The current billboard campaign for Ask Jeeves shows a guy sitting on a stool in what looks like La Senza (upmarket knickers and bra shop) looking utterly dejected as he trails his wife/girlf around on a shopping trip. The message (one assumes) is shop online, don't get bored.

BUT WHAT COULD BE BETTER than going shopping for saucy scants? That would make up for looking at shoe and handbags and saying "mmm... yes, that one!" for hours on end. It'd be "finally, something we can BOTH enjoy"... and it'd be the only time I'd actually WANT to see endless trips to the changing rooms "what about these? should I try the turquoise?" "not half! Tell you what get them both... actually BUY THEM ALL!"
 
 
Linus Dunce
00:42 / 01.12.03
Yes, gurl's kneckers are best enjoyed in 3D.

I saw a yoghurt in the supermarket that proudly stated on the label, "No fruit bits!"
 
 
Linus Dunce
00:48 / 01.12.03
And what about those WKD ads where the guys humiliate their friends? Yuk yuk yuk. Not only is it a poor ad for the product and social drinking in general, it marks out any consumer dumb enough to buy it as a complete wanker. Thinking about it though, that's quite useful, forewarned is forearmed and all that.
 
 
ibis the being
13:58 / 01.12.03
I think the new Nextel TV ads are way off the mark. The ones where everyone in the business meeting/wedding/etc communicates via Nextel direct connect. Not only do they not make any sense, they serve mainly to remind us how annoying those distinctive direct connect chirping sounds are.
 
 
Never or Now!
15:48 / 01.12.03
The "Heat" magazine TV ads: "People who actually read this trash are annoying idiots!"

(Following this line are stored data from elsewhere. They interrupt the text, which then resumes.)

rhombohedral In3TeSe3 in R-3
functional: r2SCAN+rVV10
elastic tensor component C11: 73.0 GPa
elastic tensor component C12: 27.4 GPa
elastic tensor component C13: 16.7 GPa
elastic tensor component C33: 39.0 GPa
elastic tensor component C44: 9.8 GPa
elastic tensor component C14: -0.2 GPa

Also there was one a while back, I think it was for AA Insurance, where this couple moaned at each other for a bit, the woman mentioned the product, they moaned some more:

"But my dad always said..."

"Well I'm not your dad alright!"

and then they stuck the telly on. The fuck was that all about?
 
 
Keith
16:02 / 01.12.03
on a tangent (BUT IT'S ADVERTISING and MAD) - have you seen the Pirelli callendar this year? Are they on drugs?
 
 
adamswish
18:30 / 01.12.03
Yes the blokes in the WKD ad are annoying, although they have some redeeming features (the ad where they ridicule their friend who has been posing on the jet ski is a fine example, the others make me want to punch them).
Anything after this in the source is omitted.